Monday, June 23, 2008

Don't silently turn your outer joins into inner joins ...

Surprised by outer joins not returning the expected results? Looks like they behave like an inner join?

You are probably messing with the join and the where clause.

That's also why it's important to use the full join notation for every join instead of the where based one (often used for inner joins) as it allows for a better separation of the join and the where clause.

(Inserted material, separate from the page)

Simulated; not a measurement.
{"formula": "Cd(OH)Cl", "space_group": "P6_3mc", "property": "infrared spectrum", "method": {"name": "r²SCAN+rVV10, from the harmonic vibrations at Γ and the Born charges, with the response to a field in r²SCAN", "program": "dft", "known_error": "In our tests of r²SCAN on 200 measured infrared and Raman lines of 41 crystals, half of the frequencies were within 1.6% and nine in ten within 7%, soft ones worst, but no intensity was compared with a measurement."}, "notes": ["By symmetry, the optical modes are 4E2, seen in Raman spectra alone; 3A1 + 3E1, seen in both Raman and infrared spectra; and 4B1, seen in neither.", "Only a few kinds of bond are examined in naming a mode's motion, so it may also stretch others.", "The lines are at their harmonic, transverse frequencies. Stability away from Γ wasn't calculated. Intensities are areas, averaged over directions and for a mole of the formula as it's written. A relative one has the largest as 100, and is null where symmetry forbids the line. Brackets give the direction of the field that is absorbed. Only the main shares of the kinetic energy are given.", "Harmonic stretches of bonds to H lie several per cent above the real ones.", "The remaining notes are on the crystal's structure and ground state.", "The gap in r²SCAN+rVV10 is typically 20 to 30% too narrow, by our tests."], "caution": "Some of these results are doubtful; see the notes after them.", "structure": {"cell": {"a": 3.674, "c": 10.079}, "sites": [["Cd", "2b", "1/3", "2/3", 0], ["O", "2a", 0, 0, 0.0773], ["H", "2a", 0, 0, 0.1735], ["Cl", "2b", "1/3", "2/3", 0.3311]], "relaxed_in": "r²SCAN+rVV10", "starting_structure": "a measured one from the Crystallography Open Database"}, "values": {"infrared_active_lines": 6, "strongest_line_cm-1": 725, "its_intensity_km_per_mol": 454, "total_intensity_km_per_mol": 1328, "highest_polar_longitudinal_frequency_cm-1": 3717, "lines": [{"frequency_cm-1": 40, "symmetry": "E2", "relative_intensity": null, "raman_active": true, "kinetic_energy": "Cd 75%, Cl 15%"}, {"frequency_cm-1": 85, "symmetry": "B1", "relative_intensity": null, "raman_active": false, "kinetic_energy": "Cd 80%"}, {"frequency_cm-1": 112, "symmetry": "E2", "relative_intensity": null, "raman_active": true, "kinetic_energy": "Cl 84%"}, {"frequency_cm-1": 119, "symmetry": "E1 (⊥ c)", "relative_intensity": 26, "raman_active": true, "kinetic_energy": "Cl 78%, Cd 19%"}, {"frequency_cm-1": 187, "symmetry": "A1 (∥ c)", "relative_intensity": 23, "raman_active": true, "kinetic_energy": "Cl 66%, Cd 29%"}, {"frequency_cm-1": 234, "symmetry": "B1", "relative_intensity": null, "raman_active": false, "kinetic_energy": "Cl 86%"}, {"frequency_cm-1": 303, "symmetry": "E1 (⊥ c)", "relative_intensity": 55, "raman_active": true, "kinetic_energy": "O 81%", "motion": "shifts OH groups"}, {"frequency_cm-1": 304, "symmetry": "E2", "relative_intensity": null, "raman_active": true, "kinetic_energy": "O 81%", "motion": "shifts OH groups"}, {"frequency_cm-1": 351, "symmetry": "A1 (∥ c)", "relative_intensity": 6, "raman_active": true, "kinetic_energy": "O 80%", "motion": "shifts OH groups"}, {"frequency_cm-1": 362, "symmetry": "B1", "relative_intensity": null, "raman_active": false, "kinetic_energy": "O 85%", "motion": "shifts OH groups"}, {"frequency_cm-1": 725, "symmetry": "E1 (⊥ c)", "relative_intensity": 100, "raman_active": true, "kinetic_energy": "H 93%", "motion": "turns OH groups"}, {"frequency_cm-1": 728, "symmetry": "E2", "relative_intensity": null, "raman_active": true, "kinetic_energy": "H 93%", "motion": "turns OH groups"}, {"frequency_cm-1": 3704, "symmetry": "A1 (∥ c)", "relative_intensity": 82, "raman_active": true, "kinetic_energy": "H 94%", "motion": "stretches O–H"}, {"frequency_cm-1": 3718, "symmetry": "B1", "relative_intensity": null, "raman_active": false, "kinetic_energy": "H 94%", "motion": "stretches O–H"}]}, "ground_state": {"method": "r²SCAN+rVV10", "program": "dft", "energy_above_hull_meV_per_atom": 0, "magnetic_order": "none"}, "notes_on_the_results": {"notes": ["The second strongest line, at 3704 cm⁻¹, is 82% as strong as the strongest, so a small error could make them change places.", "The Born charges, as means over directions and each element's atoms, are 2.39 for Cd, −1.59 for O, 0.44 for H and −1.24 for Cl."]}, "run_times": {"this_property": ["r²SCAN+rVV10 finite-difference Γ-point phonons with their ground state (8 atoms, 108 k-points): 19 s on 16 vCPUs (AMD EPYC).", "r²SCAN DFPT permittivity and Born charges with their ground state (8 atoms, 108 k-points, further k-points of its own for the field's response): 15 s on 4 vCPUs (AMD EPYC).", "Together these used 6.1 vCPU-minutes."]}}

Remember that the where clause is applied after the join clause, so if you want to restrict results from the table on the "right" of the left outer join but still have the NULLs you'll have to put the restriction in the join condition, putting it in the where clause will turn your outer join into an inner join.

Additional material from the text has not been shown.